= Exercise objective =
Going through the entries below, copy out each line that contains "loosely".

= Collected data entries =
━━━━━━━━━━━━━━━━

Y 1.186 0.927 2.531
Y 1.206 4.611 2.524
Y 1.186 8.292 2.534
O 2.529 2.765 2.608
O 2.53 6.456 2.608
O 2.504 10.14 2.619
O 7.675 2.776 3.038
O 7.676 6.446 3.04
Y 6.374 0.933 3.141
Y 6.345 4.611 3.119
Y 6.373 8.287 3.14
O 7.665 10.141 3.061
O 5.109 2.76 3.923
O 5.108 6.46 3.925
O 5.085 10.14 3.866
O 2.73 0.921 4.342
Ti 3.37 2.76 4.313
O 2.749 4.61 4.346
Ti 3.369 6.461 4.315
O 2.729 8.298 4.345
Ti 3.355 10.139 4.313
O 10.274 4.608 4.418
O 10.278 0.93 4.468
O 10.277 8.292 4.474
Y 8.923 2.779 4.98
Y 8.924 6.44 4.981
Y 8.932 10.142 5
O 7.509 0.933 5.14
O 7.472 4.61 5.13
O 7.51 8.289 5.14
O 2.832 2.75 6.136
O 2.831 6.47 6.138
O 2.839 10.14 6.127
Y 1.375 0.932 6.315
Y 1.392 4.612 6.267
Y 1.373 8.285 6.322
O 0.038 2.808 6.759
O 0.036 6.409 6.757
O 0.047 10.142 6.824
O 7.583 2.776 6.921
O 7.583 6.445 6.922
O 7.55 10.142 6.902
Ti 6.986 0.918 6.983
Ti 6.917 4.61 6.959
Ti 6.986 8.304 6.983
O 5.239 0.958 7.36
O 5.184 4.609 7.361
O 5.24 8.264 7.359
Y 4.078 10.142 8.048
O 2.633 0.859 8.235
Y 3.93 2.753 8.178
O 2.624 4.609 8.201
Y 3.931 6.466 8.176
O 2.642 8.361 8.236
O 7.843 0.9 8.67
Y 9.118 2.81 8.706
O 7.724 4.609 8.674
Y 9.118 6.409 8.705
O 7.843 8.32 8.67
Y 9.332 10.14 8.874
O 0.105 8.009 9.323
O 0.096 1.215 9.353
O 0.049 4.61 9.487
Ti 1.76 0.807 9.933
Ti 1.789 4.609 9.915
Ti 1.763 8.412 9.93
O 2.457 2.776 9.96
O 2.457 6.442 9.959
O 3.043 10.138 10.016
O 5.371 10.139 10.038
O 5.247 2.757 10.076
O 5.245 6.466 10.075
O 0.895 10.139 10.174
Y 6.615 0.931 10.609
Y 6.553 4.613 10.628
Y 6.615 8.287 10.61
O 8.013 2.776 10.77
O 8.018 6.447 10.769
O 8.071 10.139 10.791

One interstitial Y atom (O60Ti12Y25, charge +3), loosely relaxed in r2SCAN:
97
Lattice="10.3399 0 0 0 11.0615 0 0 0 11.2424" pbc="T T T"
Y 9.903 8.297 0.126
O 1.817 8.296 0.428
O 2.287 0.891 0.482
O 2.289 4.64 0.482
Y 3.714 2.763 0.657
Y 3.796 6.397 0.687
Y 3.795 10.198 0.686
O 5.069 0.929 1.184
O 5.067 4.601 1.182
O 4.996 8.298 1.166
O 7.82 0.928 1.266
Ti 8.517 2.765 1.333
O 7.82 4.602 1.268
O 7.826 8.296 1.394
Ti 8.399 6.345 1.485
Ti 8.401 10.246 1.484
O 10.243 2.764 1.742
O 10.16 6.612 1.772
O 10.161 9.979 1.773
Y 1.184 0.926 2.516
Y 1.183 4.605 2.515
O 2.48 2.766 2.576
O 2.508 6.461 2.592
O 2.509 10.132 2.593
Y 1.282 8.296 2.736
O 7.661 2.765 3.013
O 7.588 6.42 3.124
O 7.588 10.172 3.123
Y 6.281 0.966 3.175
Y 6.281 4.564 3.174
Y 6.276 8.296 3.194
O 5.076 2.765 3.924
O 5.089 6.424 3.917
O 5.089 10.169 3.916
O 2.71 0.934 4.306
Ti 3.335 2.765 4.299
O 2.709 4.597 4.306
Ti 3.363 6.42 4.319
Ti 3.363 10.171 4.319
O 10.265 0.902 4.411
O 10.266 4.629 4.409
O 2.799 8.296 4.382
O 10.287 8.295 4.503
Y 8.946 2.766 4.958
Y 8.929 6.442 4.995
Y 8.929 10.149 4.994
O 7.486 0.96 5.135
O 7.485 4.571 5.134
O 7.498 8.297 5.13
O 2.834 2.765 6.115
O 2.856 6.417 6.124
O 2.857 10.176 6.124
Y 1.395 0.928 6.27
Y 1.394 4.602 6.269
Y 1.418 8.297 6.283
O 0.06 2.764 6.791
O 0.071 6.441 6.773
O 0.07 10.152 6.774
O 7.592 6.428 6.909
O 7.593 10.164 6.91
Ti 6.98 0.955 6.952
O 7.653 2.765 6.955
Ti 6.98 4.576 6.951
Ti 7.005 8.296 6.957
O 5.248 0.964 7.364
O 5.248 4.566 7.363
O 5.289 8.296 7.39
Y 3.964 2.765 8.104
Y 4.072 6.42 8.078
O 2.788 8.296 8.094
Y 4.071 10.172 8.078
O 2.677 0.907 8.203
O 2.677 4.624 8.202
Y 9.14 6.392 8.604
O 7.886 8.296 8.642
Y 9.141 10.199 8.608
O 7.821 0.92 8.686
Y 9.187 2.766 8.746
O 7.82 4.61 8.685
O 0.227 8.295 9.297
O 0.104 0.884 9.457
O 0.105 4.647 9.456
Ti 2.006 8.296 9.759
Ti 1.831 0.91 9.882
O 2.413 2.765 9.938
Ti 1.831 4.621 9.882
O 2.619 6.491 9.932
O 2.619 10.101 9.931
O 5.226 2.766 10.075
O 5.363 6.439 10.082
O 5.363 10.153 10.083
Y 6.53 0.98 10.552
Y 6.533 4.552 10.552
Y 6.535 8.296 10.573
O 8.024 2.765 10.753
O 8.362 6.662 10.809
O 8.363 9.929 10.808

One interstitial Y atom (O60Ti12Y25, charge +2, atomic moments summing to 0.9 μB), loosely relaxed in r2SCAN:
97
Lattice="10.3399 0 0 0 11.0615 0 0 0 11.2424" pbc="T T T"
Y 9.883 8.422 0.182
O 1.891 8.321 0.438
O 2.27 0.876 0.473
O 2.282 4.635 0.479
Y 3.718 2.753 0.654
Y 3.776 6.407 0.674
Y 3.766 10.165 0.667
O 5.041 0.919 1.184
O 5.054 4.603 1.181
O 4.999 8.288 1.176
O 7.782 0.978 1.276
Ti 8.509 2.767 1.331
O 7.805 4.611 1.253
O 7.844 8.249 1.388
Ti 8.44 6.356 1.466
Ti 8.392 10.266 1.488
O 10.24 2.761 1.75
O 10.202 6.581 1.772
O 10.241 9.97 1.805
Y 1.166 0.894 2.507
Y 1.184 4.601 2.511
O 2.482 2.754 2.574
O 2.53 6.456 2.598
O 2.547 10.127 2.604
Y 1.295 8.297 2.729
O 7.661 2.787 3.027
O 7.62 6.41 3.123
O 7.584 10.167 3.148
Y 6.286 0.966 3.16
Y 6.292 4.577 3.157
Y 6.305 8.296 3.175
O 5.073 2.769 3.91
O 5.105 6.428 3.931
O 5.106 10.166 3.948
O 2.708 0.926 4.314
Ti 3.332 2.76 4.292
O 2.713 4.596 4.307
Ti 3.377 6.418 4.325
Ti 3.379 10.169 4.33
O 10.262 0.909 4.418
O 10.271 4.626 4.42
O 2.805 8.292 4.391
O 10.301 8.285 4.509
Y 8.943 2.77 4.96
Y 8.935 6.44 4.998
Y 8.929 10.146 4.984
O 7.487 0.968 5.134
O 7.483 4.577 5.139
O 7.514 8.285 5.128
O 2.836 2.765 6.114
O 2.857 6.412 6.131
O 2.849 10.168 6.136
Y 1.395 0.927 6.267
Y 1.399 4.598 6.272
Y 1.413 8.297 6.288
O 0.065 2.765 6.794
O 0.077 6.444 6.792
O 0.068 10.149 6.767
Ti 6.972 0.956 6.943
O 7.6 6.429 6.914
Ti 6.995 8.292 6.943
O 7.579 10.161 6.901
O 7.647 2.772 6.953
Ti 6.98 4.582 6.952
O 5.237 0.96 7.341
O 5.268 8.289 7.334
O 5.246 4.57 7.361
Y 3.968 2.762 8.108
Y 4.072 6.417 8.087
O 2.785 8.286 8.114
Y 4.067 10.167 8.083
O 2.68 0.909 8.2
O 2.682 4.618 8.206
Y 9.141 6.409 8.635
O 7.857 8.294 8.637
Y 9.125 10.189 8.609
O 7.809 0.926 8.669
Y 9.174 2.767 8.739
O 7.817 4.618 8.685
O 0.202 8.341 9.325
O 0.096 0.884 9.444
O 0.102 4.634 9.446
Ti 1.975 8.282 9.76
Ti 1.82 0.903 9.876
O 2.412 2.757 9.938
Ti 1.823 4.606 9.884
O 2.582 6.481 9.927
O 2.585 10.099 9.909
O 5.227 2.755 10.072
O 5.358 6.443 10.078
O 5.343 10.145 10.07
Y 6.555 0.956 10.573
Y 6.534 4.543 10.562
Y 6.556 8.307 10.595
O 8.036 2.773 10.735
O 8.376 6.667 10.793
O 8.314 9.977 10.755

One interstitial Ti atom (O60Ti13Y24, charge +4), loosely relaxed in r2SCAN:
97
Lattice="10.3399 0 0 0 11.0615 0 0 0 11.2424" pbc="T T T"
O 0.889 8.292 0.37
O 2.346 0.902 0.504
O 2.348 4.628 0.505
Y 3.723 2.764 0.656
Y 3.918 6.318 0.775
Y 3.915 10.278 0.778
O 5.072 8.3 1.133
O 7.88 0.905 1.209
O 5.131 0.987 1.175
O 5.13 4.544 1.176
O 7.88 4.628 1.209
O 8.13 8.296 1.248
Ti 8.562 2.766 1.312
Ti 8.535 6.334 1.513
Ti 8.534 10.259 1.51
O 10.287 2.764 1.723
O 10.154 6.352 2.175
O 10.158 10.24 2.159
O 2.504 6.514 2.53
O 2.503 10.079 2.531
Y 1.212 0.947 2.555
O 2.555 2.765 2.593
Y 1.212 4.584 2.556
Y 1.1 8.295 2.671
O 7.701 2.766 2.979
O 7.554 6.468 3.049
O 7.558 10.125 3.049
Y 6.319 0.97 3.155
Y 6.318 4.561 3.155
Y 6.255 8.297 3.195
O 5.048 6.435 3.798
O 5.049 10.159 3.799
O 5.114 2.765 3.932
O 2.741 0.915 4.31
Ti 3.375 2.765 4.307
O 2.742 4.616 4.309
Ti 3.337 6.452 4.281
O 2.703 8.296 4.345
Ti 3.338 10.14 4.281
O 10.299 0.97 4.476
O 10.301 4.557 4.479
O 10.236 8.299 4.503
Y 8.95 6.424 4.921
Y 8.947 10.168 4.925
Y 8.965 2.765 4.983
O 7.476 0.942 5.11
O 7.477 4.589 5.109
O 7.456 8.297 5.116
O 2.852 2.765 6.137
O 2.899 6.446 6.122
O 2.899 10.146 6.122
Y 1.415 0.926 6.271
Y 1.416 4.604 6.271
Y 1.412 8.297 6.252
O 0.088 6.432 6.719
O 0.087 10.161 6.72
O 0.084 2.764 6.828
Ti 6.957 0.948 6.932
O 7.62 2.766 6.935
Ti 6.958 4.583 6.932
O 7.596 6.438 6.876
Ti 6.999 8.295 6.949
O 7.594 10.154 6.878
O 5.234 0.941 7.392
O 5.235 4.589 7.391
O 5.287 8.297 7.479
Y 3.952 2.766 8.119
Y 4.04 6.453 8.106
Y 4.038 10.139 8.106
O 2.64 8.295 8.152
O 2.682 0.836 8.284
O 2.683 4.694 8.284
Y 9.166 6.355 8.506
Y 9.165 10.237 8.509
O 7.82 0.92 8.659
Y 9.203 2.765 8.728
O 7.821 4.611 8.659
O 7.869 8.295 8.666
O 0.067 8.298 9.221
O 0.11 0.885 9.456
O 0.112 4.645 9.454
Ti 1.864 8.295 9.818
Ti 1.818 0.908 9.935
O 2.366 2.765 9.936
Ti 1.82 4.624 9.935
O 5.219 2.764 10.054
O 5.401 6.419 10.102
O 2.609 6.623 10.131
O 2.608 9.967 10.133
O 5.399 10.172 10.104
Y 6.547 1.028 10.525
Y 6.545 4.502 10.524
Y 6.445 8.294 10.493
O 8.031 2.766 10.729
O 8.651 6.662 10.759
O 8.639 9.927 10.758
Ti 9.549 8.296 10.951
O 3.302 -9.721 4.355
O -3.272 -15.295 4.496
O 0.005 -15.261 4.463
O -4.936 -12.374 4.491
O -1.645 -12.389 4.497
O 1.545 -12.371 4.489
O -3.29 -9.531 4.47
O -0.024 -9.541 4.459
O -1.675 -6.578 4.459
In 0 -17.201 5.477
In 1.641 -8.6 5.518
In -1.659 -8.542 5.513
In -1.654 -14.314 5.565
In 1.633 -14.333 5.59
In 3.316 -11.488 5.619
In -3.301 -11.424 5.595
In 0.016 -5.711 5.566
In -0.049 -11.425 5.658
O -1.647 -16.286 6.556
O 0.004 -13.381 6.644
O -3.31 -13.346 6.636
O -4.992 -10.462 6.613
O 1.668 -10.482 6.589
O -3.331 -7.647 6.603
O -0.011 -7.621 6.607
O -1.69 -4.772 6.629
O -1.666 -10.441 6.65
Zn -1.775 -16.149 8.479
Zn -3.291 -7.733 8.513
Zn -3.296 -19.072 8.559
Zn -0.053 -19.126 8.561
Zn -4.976 -16.176 8.566

A periodic cell (Ga8In9O36PtZn9, charge -1), relaxed in r2SCAN:
63
Lattice="-4.966 -8.6013 0 4.966 -8.6013 0 -1.6553 -4.7785 8.5883" pbc="T T T"
Zn -3.301 -11.466 0.009
Zn -1.657 -8.615 0.009
Zn -3.354 -5.844 0.001
Zn -1.586 -2.78 0.003
Zn 0.083 -11.518 0.163
O -0.101 -15.304 0.506
O -1.666 -12.453 0.52
O 1.831 -12.53 0.465
O 0.017 -9.537 0.52
O 3.267 -9.469 0.508
O -1.64 -6.699 0.538
O 1.61 -6.665 0.546
O 0.013 -3.834 0.539
O -3.325 -9.553 0.559
O -0.016 -17.196 2.498
Ga -0.135 -15.327 2.538
O 1.514 -14.607 2.457
O -1.716 -14.328 2.51
Pt 2.093 -12.679 2.495
Ga -1.677 -12.409 2.508
O -3.336 -11.466 2.497
O -0.14 -11.388 2.469
O 3.473 -11.215 2.464
Ga -3.322 -9.552 2.53
Ga -0.027 -9.547 2.508
Ga 3.271 -9.426 2.539
O -1.672 -8.583 2.495
O 1.617 -8.555 2.51
Ga -1.671 -6.65 2.517
Ga 1.622 -6.672 2.536
O 0.017 -5.745 2.547
Ga -0.042 -3.831 2.518
O -1.671 -18.097 4.524
O -3.297 -15.302 4.52
O -0.06 -15.311 4.523
O -1.675 -12.456 4.474
O 1.801 -12.51 4.506
O -4.958 -12.42 4.478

━━━━━━━━━━━━━━━━

= Answer box =
One interstitial Y atom (O60Ti12Y25, charge +3), loosely relaxed in r2SCAN:
One interstitial Y atom (O60Ti12Y25, charge +2, atomic moments summing to 0.9 μB), loosely relaxed in r2SCAN:
One interstitial Ti atom (O60Ti13Y24, charge +4), loosely relaxed in r2SCAN:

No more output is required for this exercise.